Liverpool Sound and Vision Rating 9/10
Cast: Warren Brown, Greg McHugh, Alistair Petrie, Danielle Bux, Mark Bright, Geoff Hurst, Tim Major, Bailey Patrick, Jon-Paul Gates, Robbie Savage.
To many, football is a religion, it is the reason they get up in the morning, it is the devouring of knowledge, the talking point during the day and the bonding across the social strata, football is the motivation and the rationale but when it goes wrong, when the suffering of relegation is experienced, the humiliation of being the worst team possible, some might curse their own personal favourite deity; some might even consider ill will to the man in the middle who may have been the cause of the downfall of the gods, it might lead to the fan Kicking Off.
There is the feeling of intense pleasure to be found when you see a film that has originally been a piece of highly enjoyable theatre, a play that has weathered all the laughter, the boxed in glee and amusement that a first rate production can offer and yet can still go that one stage further by rising itself up to become something glorious, a piece of art that is splendidly presented, as a cinematic delight.
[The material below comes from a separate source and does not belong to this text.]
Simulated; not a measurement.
{"formula": "CeAu4Cd2", "space_group": "I4/mmm", "property": "surface energy and work function", "of": {"face": "(1 1 0)", "terminations": ["half a plane of Au, with 2 Cd at 0.55 Å beneath it as cut", "half a plane of Au, with CeAu2 at 1.99 Å beneath it as cut"]}, "method": {"name": "r²SCAN on a slab", "program": "dft", "known_error": "In our r²SCAN tests on four faces of Fe and Ni, work functions were 0.25 to 1.0 eV too low, and Fe's mean surface energy matched measurement; other magnets' are untested."}, "notes": ["The slab was started in the crystal's magnetic order, and no other was tried at the face.", "Its f electrons can settle in other orbitals than the crystal's, which isn't checked directly. In our tests that moved a metal's surface energy by about 0.1 J/m², and made an oxide's far too high.", "The surface stress is rough: in our test on one face of a metal, it went from 0.8 to 1.9 N/m with the mesh and the thickness.", "The moments are sizes, for each element's outermost atoms, however deep those lie. Each is within a sphere whose radius is about 0.4 of its atom's shortest bond, so a change in that bond at the face changes the value by that alone.", "The cut leaves half of one plane on each side, and a face that ends in a whole plane can have very different values.", "The slab's two sides differ, so its energy and stress are their means, and any pair of numbers is in the order of the terminations.", "The slab is bare and stoichiometric. A learned potential (PET-OMat) chose its cut and starting positions, from which r²SCAN relaxed it, with its middle held. A reconstruction may have been missed, and no other thickness was tried.", "The values leave out spin–orbit coupling.", "The remaining notes are on the crystal's structure and ground state.", "r²SCAN leaves the 4f electron of trivalent Ce at the Fermi level, which can make an insulator a metal. A partly filled 4f shell has several states in r²SCAN, and a calculation can end in one that is up to 0.1 eV per atom above the lowest.", "r²SCAN can give a metal moments that are too large, or that the real one lacks, and can choose the wrong order."], "caution": "Some of these results are doubtful; see the notes after them.", "structure": {"cell": {"a": 7.178, "c": 5.58}, "sites": [["Ce", "2a", 0, 0, 0], ["Au", "8h", 0.3043, 0.3043, 0], ["Cd", "4d", 0, 0.5, 0.25]], "relaxed_in": "r²SCAN", "starting_structure": "a calculated one from the Open Quantum Materials Database", "slab": {"atoms": 42, "thickness_A": 15.2, "surface_cell": {"a": 5.79, "b": 9.79, "gamma": 87.6}}}, "values": {"mean_surface_energy_J_per_m2": 1.0, "work_function_eV": [4.19, 4.08], "mean_tensile_surface_stress_averaged_over_directions_N_per_m": 1.3, "outer_atoms_move_out_from_slab_middle_A": [{"Au": -0.15}, {"Au": -0.4}], "moment_within_spheres_of_topmost_atoms_μB": [{"Ce": 1.04}, {"Ce": 1.05}], "their_moment_within_spheres_in_the_crystal_μB": [{"Ce": 1.0}, {"Ce": 1.0}]}, "ground_state": {"method": "r²SCAN", "program": "dft", "energy_above_hull_meV_per_atom": 0, "magnetic_order": "antiferromagnetic"}, "notes_on_the_results": {"notes": ["Those differ slightly, which adds to the error of any difference between the runs, and can by itself fail a check.", "The cut breaks 21.2 Au–Cd (2.95 Å), 8.8 Ce–Au (3.09 to 3.42 Å) and 7.1 Au–Au (2.81 to 3.00 Å) bonds per nm², for the two new faces together.", "Another cut of this face gives 0.89 J/m², as the mean of its two sides."]}, "run_times": {"this_property": ["The learned potential PET-OMat, first guess at the structure, which DFT may not use (14 atoms): 9 s on 4 vCPUs (AMD EPYC).", "The learned potential PET-OMat, screening and relaxations of candidate slabs, 3 runs (at most 96 atoms): from 37 s (1 face) to 4.9 min (12 faces) on 16 vCPUs, summing to 6.3 min.", "r²SCAN relaxation in a fixed cell, 4 runs (spin-polarised, cell with vacuum): from 13 min (42 atoms, 16 k-points, 5 steps) to 17 min (56 atoms, 28 k-points, 6 steps) on 16 vCPUs (AMD EPYC), summing to 57 min.", "r²SCAN single point, 7 runs (spin-polarised): from 3.4 min (14 atoms, 684 k-points) to 62 min (42 atoms, 60 k-points, cell with vacuum) on 16 vCPUs (AMD EPYC), summing to 2.4 h.", "r²SCAN relaxation in a fixed cell, with its SCF unconverged, 2 runs (spin-polarised, cell with vacuum): 50 min (42 atoms, 16 k-points) and 58 min (28 atoms, 49 k-points, 2 steps) on 16 vCPUs (AMD EPYC).", "r²SCAN relaxation in a fixed cell, 2 runs (spin-polarised, cell with vacuum): 2.4 h (28 atoms, 49 k-points, 6 steps) and 4.1 h (42 atoms, 16 k-points, 5 steps) on 32 vCPUs.", "r²SCAN single point, with its SCF unconverged (28 atoms, 100 k-points, spin-polarised, cell with vacuum): 45 min on 16 vCPUs (AMD EPYC).", "r²SCAN single point, with its SCF unconverged (42 atoms, 36 k-points, spin-polarised, cell with vacuum): 50 min on 32 vCPUs (AMD EPYC).", "r²SCAN single point, 2 runs (spin-polarised, cell with vacuum): 90 min (28 atoms, 100 k-points) and 2.4 h (42 atoms, 36 k-points) on 32 vCPUs (Intel Xeon).", "r²SCAN single point (14 atoms, 800 k-points, spin-polarised): 11 min on 16 vCPUs (AMD EPYC).", "r²SCAN single point, out of memory (42 atoms, 36 k-points, spin-polarised, cell with vacuum): 3 s on 32 vCPUs (AMD EPYC).", "Together these used 456 vCPU-hours.", "These runs were for 6 cuts of its faces together."]}}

Kicking Off by Robert Farquhar and directed by Matt Wilde takes the excellent stage play God’s Official into a new realm, it allows the audience to feel charmed by the unrestrictive setting of the outside world but never once losing the core element of why it was such a huge hit in theatres; if a child is to grow and develop then it has to be allowed to roam in a bigger world but it must also have the parent willing to hold its hand when it asks. In Robert Farquhar the film could not have had a better and more willing father to keep it on track, the many surrogate uncles and aunts in the cast and the production team making sure the father’s insight was never lost.
Kicking Off is a divine film, it has so much pathos, it is crammed with social commentary around the beautiful game and its allusions to just how far some are driven in pursuit of making sure their deities never waver, never fall, is a testament to the whole production and to fans of the game itself.
In the three main leads, Warren Brown, Greg McHugh and the excellent Alistair Petrie as the Referee behind the relegation, the film has all the acting prowess it could ever hope for and the extreme passion that comes across from Warren Brown as he sinks ever further into concentrated madness is both hauntingly beautiful and a powerful reminder of what football can do people’s minds.
A truly excellent British film that hasn’t been painted into a corner, a true honour to see a play go from page to stage to the big screen; Kicking Off is an absolute buzz.